Cost breakdown: steps 1–3 are O(N_atoms); step 4 is
O(N_atoms × neighbor_avg) ≈ O(N_atoms × 32) and dominates wall time on
realistic workloads. Step 4 is the rayon parallelization point
(accumulate_pair_fg_parallel), reducing into per-atom gradient slots
via AtomicU64 (since Cell<f64> is not Sync).
The Arc<dyn Restraint> virtual call in step 2 measured at +0.22% e2e
versus the prior monomorphic dispatch — a negligible cost for the
flexibility of user-defined restraints.
Invariants and conventions¶
Gradient accumulation. Restraint::fg accumulates the true
gradient (∂penalty/∂x) into g with +=. Optimizer negates for descent.
Multiple restraints may touch one atom, so never overwrite.
Two-scale contract. Linear penalties (Packmol kinds ⅔/6/7/10/11)
consume scale; quadratic penalties (kinds ⅘/8/9/12/13/14/15) consume
scale2. Each impl Restraint picks one internally.
Rotation convention. R_new = δR · R_old (LEFT multiplication).

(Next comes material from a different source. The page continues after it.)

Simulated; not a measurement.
{"material": "amorphous Ta₂Ti₂O₉ on monolayer MoS₂", "family": "amorphous insulators on monolayer channels", "design": {"channel": "MoS2", "host": "Ta", "guest": "Ti", "share": 0.5, "nitrogen": 0}, "what": "one periodic stack of amorphous Ta₂Ti₂O₉ and monolayer MoS₂, with two interfaces", "formula": "Mo12Ta18Ti18H8O85S24", "method": "A stack is periodic, with one perfect trigonal prismatic sheet of 12 formula units between the two faces of a film of the insulator. The film was melted and quenched alone by the learned potential PET-MAD, with every mass set to 25 u, and four hydrogens on each face, which extra anions balance (two H₂O in an oxide). Restraints kept it within 21 Å, the anions apart, and each hydrogen on an anion near its face. That potential, with D3's dispersion, laid the sheet on the film and set the stack's height. Then r²SCAN+rVV10 relaxed its atoms for up to about eight steps at Γ, and r²SCAN at one other k-point lined up the sheet and the film's middle by the potentials at their atoms. The insulator's edges are medians over 6 cells of the glass alone, which PET-MAD quenched and r²SCAN relaxed. They are from PBE0 with 1/ε∞ of exact exchange, in one snapshot of PET-MAD's zero-point and 300 K vibrations. The sheet is cut from the 2H crystal, as r²SCAN+rVV10 relaxes that. Its edges are the free sheet's in HSE06, each moved as spin–orbit coupling moves r²SCAN's. The code is our DFT code, but for the crystal, the spin–orbit shifts and the glass's ε∞, which are VASP's.", "check_against_measurements": {"summary": "This method failed its check, against 20 barriers for holes by photoemission on MoS₂ and WS₂ of one or more layers. A change of insulator was 1.31 eV off (root mean square), where 0.5 was allowed and predicting no change gives 1.28. The values were 1.0 eV off, and the worst, one each of TiO₂ and ZnO, 2.5 eV. Three changes of channel on silica were 0.95 eV off, against 0.57. Six conduction edges by internal photoemission were from 0.4 eV too low to 1.4 eV too high. These figures are from before hydrogen was tethered to the anions in the melt. The channel's gap, which the barrier for electrons subtracts, is unchecked, as are the density, the permittivity and the bonds.", "properties": {}}, "caveats": ["The barriers rest on the dipoles of the film's faces, which the potential and the assumed amount of hydrogen set, and the standard errors leave that out. The potential feels no long-range field, and nothing keeps a film unpolarised. So a stack's barriers are for the film's middle, between faces whose own can differ by 2 eV. An insulator that is grown on a sheet may meet it quite differently, and its screening of the sheet's gap isn't included.", "A stack has a gap if r²SCAN gives it over 0.3 eV at its one k-point. The others are averaged in, and the mean is unsound if they are the majority.", "By our own rule, a cell is partly crystallised if its cations' strongest Bragg peak is over half a perfect crystal's. Glassy ones have 0.15 to 0.4 of it, and some lie between.", "The hybrid's gaps of these glasses can miss those of real films by about 2 eV either way. Silica's is 9.9 eV against a measured 8.9 (Afanas'ev and Stesmans, 2000).", "The quick quench leaves defects in some films, such as molecules of water, or silicon with under four anions."], "against_photoemission": "This very pair wasn't compared. In the check's TiO₂ on monolayer MoS₂, the barrier for holes is within 0.1 eV of one group's measured value. In the check's TiO₂ on multilayer MoS₂, the barrier for holes is 2.49 eV above one group's measured value. Those two groups' measurements conflict by about 2.5 eV, once the calculated change with thickness is allowed for. This design may miss by another amount.", "this_stack": {"electron_barrier_ev": 0.891, "hole_barrier_ev": 2.171, "r2scan_gap_at_one_k_point_ev": 2.093}, "mean_of_all_stacks": {"electron_barrier_ev": 0.649, "hole_barrier_ev": 2.414, "percent_with_a_gap": 100.0}, "partly_crystallised": false, "strongest_bragg_peak_of_the_cations": 0.286, "closest_pair_across_without_hydrogen": {"atoms": "S–O", "angstrom": 2.89}, "hydrogens_on_no_anion": 0, "oxygens_with_two_or_more_hydrogens": 1, "quench_ps": 14.7, "structure_from_learned_potential": {"lattice_angstrom": [[11.0, 0.0, 0.0], [-5.5, 9.526, 0.0], [0.0, 0.0, 27.222]], "sites_fractional": [["Mo", 0.1722, 0.6831, 0.0561], ["S", 0.8388, 0.3486, 0.9986], ["S", 0.8395, 0.3501, 0.1129], ["Mo", 0.3392, 0.0167, 0.0561], ["S", 0.0064, 0.6831, 0.9987], ["S", 0.005, 0.6824, 0.113], ["Mo", 0.1724, 0.1836, 0.0556], ["S", 0.8414, 0.85, 0.9989], ["S", 0.8394, 0.8503, 0.1124], ["Mo", 0.3383, 0.5159, 0.0556], ["S", 0.0057, 0.1829, 0.9986], ["S", 0.0056, 0.183, 0.1128], ["Mo", 0.5056, 0.8508, 0.0558], ["S", 0.172, 0.5164, 0.9987], ["S", 0.1726, 0.5162, 0.1129], ["Mo", 0.5057, 0.3496, 0.0552], ["S", 0.1727, 0.0166, 0.9989], ["S", 0.1723, 0.0173, 0.1129], ["Mo", 0.674, 0.683, 0.0552], ["S", 0.3385, 0.3505, 0.9986], ["S", 0.3396, 0.3506, 0.1126], ["Mo", 0.8392, 0.0163, 0.0556], ["S", 0.5059, 0.6841, 0.9991], ["S", 0.5066, 0.6834, 0.1121], ["Mo", 0.6727, 0.1829, 0.0562], ["S", 0.3387, 0.8507, 0.9991], ["S", 0.3391, 0.8502, 0.1131], ["Mo", 0.8394, 0.5156, 0.0555], ["S", 0.5061, 0.1824, 0.9988], ["S", 0.5059, 0.1842, 0.1129], ["Mo", 0.0062, 0.8493, 0.056], ["S", 0.6735, 0.516, 0.9982], ["S", 0.6724, 0.5153, 0.112], ["Mo", 0.0055, 0.3491, 0.0558], ["S", 0.6717, 0.017, 0.9993], ["S", 0.6723, 0.0158, 0.113], ["O", 0.2265, 0.6435, 0.5185], ["Ti", 0.7173, 0.5701, 0.4311], ["O", 0.3099, 0.689, 0.7846], ["Ti", 0.8191, 0.8058, 0.3658], ["Ta", 0.2232, 0.0144, 0.5812], ["O", 0.8534, 0.3925, 0.6367], ["Ti", 0.2976, 0.3153, 0.5457], ["O", 0.4353, 0.1968, 0.454], ["O", 0.5355, 0.7898, 0.7188], ["O", 0.7774, 0.049, 0.698], ["Ti", 0.7226, 0.6044, 0.2583], ["Ta", 0.4467, 0.6501, 0.7644], ["O", 0.0372, 0.6235, 0.7867], ["O", 0.1035, 0.5727, 0.2298], ["Ta", 0.3955, 0.9385, 0.661], ["O", 0.6673, 0.3715, 0.5703], ["O", 0.5904, 0.1165, 0.8203], ["O", 0.9711, 0.2278, 0.595], ["O", 0.6241, 0.47, 0.652], ["O", 0.6265, 0.3252, 0.3443], ["O", 0.4002, 0.236, 0.791], ["O", 0.1221, 0.2122, 0.7724], ["O", 0.3487, 0.184, 0.3548], ["O", 0.8852, 0.6469, 0.6676], ["O", 0.5524, 0.488, 0.3951], ["Ta", 0.5717, 0.6088, 0.5643], ["O", 0.591, 0.7494, 0.5244], ["O", 0.0727, 0.706, 0.3353], ["Ti", 0.9175, 0.0551, 0.5677], ["O", 0.3208, 0.4888, 0.719], ["Ti", 0.7502, 0.5865, 0.7196], ["O", 0.0166, 0.0399, 0.6967], ["Ti", 0.9563, 0.1447, 0.7281], ["Ti", 0.7971, 0.5075, 0.6126], ["O", 0.5627, 0.5561, 0.7302], ["O", 0.2181, 0.3831, 0.5078], ["O", 0.7432, 0.9154, 0.3627], ["Ti", 0.3093, 0.5647, 0.3552], ["O", 0.3759, 0.1819, 0.5456], ["O", 0.5236, 0.5444, 0.8995], ["O", 0.8976, 0.9018, 0.5202], ["O", 0.7329, 0.7492, 0.4354], ["O", 0.7495, 0.4408, 0.7493], ["O", 0.9679, 0.6228, 0.5701], ["O", 0.4924, 0.4461, 0.5212], ["O", 0.8571, 0.1226, 0.7889], ["O", 0.6945, 0.6796, 0.2031], ["O", 0.6667, 0.0623, 0.3157], ["Ta", 0.0525, 0.7473, 0.4025], ["Ta", 0.7823, 0.1872, 0.8342], ["Ti", 0.1548, 0.6712, 0.5754], ["O", 0.4644, 0.0522, 0.7205], ["O", 0.268, 0.5088, 0.4194], ["O", 0.3842, 0.7425, 0.8948], ["Ti", 0.9483, 0.7656, 0.5281], ["Ta", 0.4764, 0.3738, 0.3392], ["O", 0.8818, 0.3621, 0.3091], ["O",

Single-atom tests cannot detect LEFT/RIGHT bugs — always test with
≥ 2 atoms.
Coordinate layout. GENCAN's x is [com₀..n, eul₀..n] of length
6·ntotmol. Cartesian atom positions xcart are Vec<[F; 3]> of length
ntotat.
Thread safety. All trait objects are Send + Sync. Interior
mutability inside parallel reductions uses AtomicU64 with
f64::to_bits / f64::from_bits — Cell<f64> is not Sync.
Scope equivalence.
There is no separate global-restraint storage path. The broadcast at
pack() entry is the implementation.
Restraint vs Constraint. Packmol implements all 15 "constraints" as
soft penalties. Naming reflects mechanism, not user intent → Restraint.
Direction-3 extension pattern. Every extension trait follows the
same shape: public trait, N concrete pub struct impls, user types
impl Trait identically. No Builtin* / Native* wrappers in the
public API.
init1 short-circuit. Set during the initial geometric pre-fit.
Skips the pair kernel — the restraint-only objective is enough to get
atoms into their regions before pair conflicts matter.
Cheatsheet¶
| Question | Where to look |
|---|---|
| How is one restraint's penalty computed for one atom? | restraint.rs::*::f / *::fg |
Where does with_global_restraint broadcast? |
packer.rs::pack (top of fn) |
| Where is the per-atom CSR pool built? | packer.rs::pack (CSR build loop) |
How are x ↔ Cartesian coords expanded? |
objective.rs::expand_molecules, euler.rs::eulerrmat |
| Where is the pair-overlap kernel? | objective.rs::accumulate_pair_fg_parallel |
| What does the initial pre-fit do? | initial.rs::initial, initial.rs::restmol |
| How is precision-based termination tested? | gencan/mod.rs::packmolprecision |
What does movebad do? |
movebad.rs::movebad |
| How is torsion MC wired in? | relaxer.rs::TorsionMcRelaxer::on_iter |
| Where does periodic boundary wrap apply? | context/pack_context.rs::pbc_distance |